And, he was. In 1950s Meridian, Mississippi, Dad taught me to ride my Schwinn bicycle, how to take it apart, grease the parts and reassemble it.

As a factory laborer, he did not earn enough money to buy me a lot of toys, so he taught me how to make my own, including a popgun. Cut a footlong piece of elderberry and hollow-out its pithy center. Whittle a plunger and use it to push a green piece of chinaberry fruit through the elderberry "barrel." The berry would explode out the end with a wonderful bang, traveling as far as a hundred feet.

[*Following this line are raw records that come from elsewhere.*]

Simulation summary

| compound | symmetry | method | r2SCAN-calculated energy of nondissociative adsorption of H2O [eV] |
|---|---|---|---|
| Hf6C2N5(0001) | R-3m, rhombohedral | r2SCAN meta-GGA | -0.45 |
| TaW3Si8(100) | P4/mmm, tetragonal | r2SCAN meta-GGA | -0.92 |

1. (110)-oriented Pt2IrNb3 surface (space group #123), 6.0 Å thin film: HSE calculated energy gap 0.00 eV
2. 1T-titanium disulphide (space group #164), substitutional cobalt on the titanium site (Co_Ti), 1 of 9 replaced: r²SCAN calculated widest gap in the density of states around EF 0.241 eV, calculated ε(lowest unoccupied) − ε(highest occupied) 0.000 eV; vs experimental value: undoped TiS2 (1T, P-3m1): band gap 0.17 eV
3. WSnS3Te (space group Imm2), (110) surface, 10.5 Å film: vdW-DF2 (remark: doubtful: it includes the strain energy of another functional's geometry) γ_surf 0.23 J/m2
4. Hf5S5Se3Te2 (space group Cm), sheet, 2 layers: r²SCAN VBM depth below vacuum 5.22 eV
5. AuAgC2N2S2 (space group #9): AM05 (remark: doubtful: it includes the strain energy of another functional's geometry) enthalpy of mixing ΔH_mix from the C2/c end members AgCNS and AuCNS 0.602 meV/atom
6. (100)-oriented FeMnBaAs2 surface (space group #119), 7.9 Å thin film: r²SCAN electron work function 3.75 eV
7. Al3Ga3P5As (space group #3), substitutional germanium on the aluminum site (Ge_Al) (next to 1 As and 3 P), 1 of 6 replaced: LDA calculated widest gap in the density of states around EF 0.973 eV, calculated ε(lowest unoccupied) − ε(highest occupied) 0.000 eV
8. (100)-oriented La3Si2C2 surface (space group #139), 3.8 Å thin film: HSE average DOS within approximately ±0.2 eV of the Fermi level 0.714 states/eV per atom
9. germanium monophosphide (space group #166), 2D sheet, N = 4 layers: HSE06+D3(BJ) electron affinity (EA) 4.57 eV
10. 1T-titanium(IV) telluride (space group #164): HSE06+D3(BJ) average DOS within approximately ±0.4 eV of the Fermi level 0.294 states/eV per atom
11. Cu3Co3S8 (space group #166): rVV10 average DOS within approximately ±0.4 eV of the Fermi level 0.601 states/eV per atom
12. La4PtNi3 (space group Pmm2): PET-OMat-S (machine-learned potential) formation energy per atom -0.53 eV atom⁻¹
13. (110)-oriented Pt4RhV5 surface (space group #123), 3.8 Å thin film: HSE electron work function 4.70 eV
14. ZrMg3 (space group #194), neutral magnesium vacancy (V_Mg), supercell size: 24 atoms, chemical potential limit: Zr-rich: SevenNet-l3i5 (machine-learned potential) defect formation enthalpy ΔHf 1.60 eV
15. (010)-oriented Sc6SiSe3S2 surface (space group #12), 16.8 Å thin film: HSEsol electron work function 2.79 eV
16. Sn2VHfO8 (space group #71): HISS Voigt–Reuss–Hill shear modulus 115.5 GPa, modulus of elasticity (Hill average) 299.5 GPa, maximum zone-centre vibrational frequency of the computational cell 855.9 cm⁻¹, largest single-site spin moment (m_max) 0.879 μ_B, enthalpy of mixing ΔH_mix from the Cmmm end members VSnO4 and HfSnO4 27.02 meV/atom, Voigt-Reuss-Hill Poisson ratio ν_VRH 0.297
First-principles data

formula & symmetry & case & method & remark & activation energy for O diffusion in the perfect crystal from MD with a DFT-corrected potential [eV] \\
\hline
BaFeO$_{2}$ & P4$_{2}$/mmc & element: O, temperature: 1200, vacancies: 0 & PET-OMat corrected by r2SCAN+U, by classical dynamics & from a line fitted to a curved Arrhenius plot & 0.85 \\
* Cu2O [Pn-3m], +0.5% isotropic strain within the (001) plane: PBE+D3 average electron effective mass 0.95 m_0 [experimental value: unstrained Cu2O (cuprite, Pn-3m): electron mass = 0.99 m_e (polaron mass, uncorrected)]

In a 1946 green Chevy Dad taught me to drive on the backroads outside Meridian. I learned how to fish on lakes and creeks, the three of us spending hours at the ends of bamboo poles. Years went by before I realized we were not fishing for sport; it was to put food on the table.

Perhaps Dad's most valuable teaching was done together with Mother (Riller Walker), through their own lives in Meridian and later when we moved to East St. Louis, Illinois: how to live a champagne life on beer money, enjoying what is free in nature and appreciating what is valuable in people – humor, intelligence, kindness, willingness to work hard and play just as hard.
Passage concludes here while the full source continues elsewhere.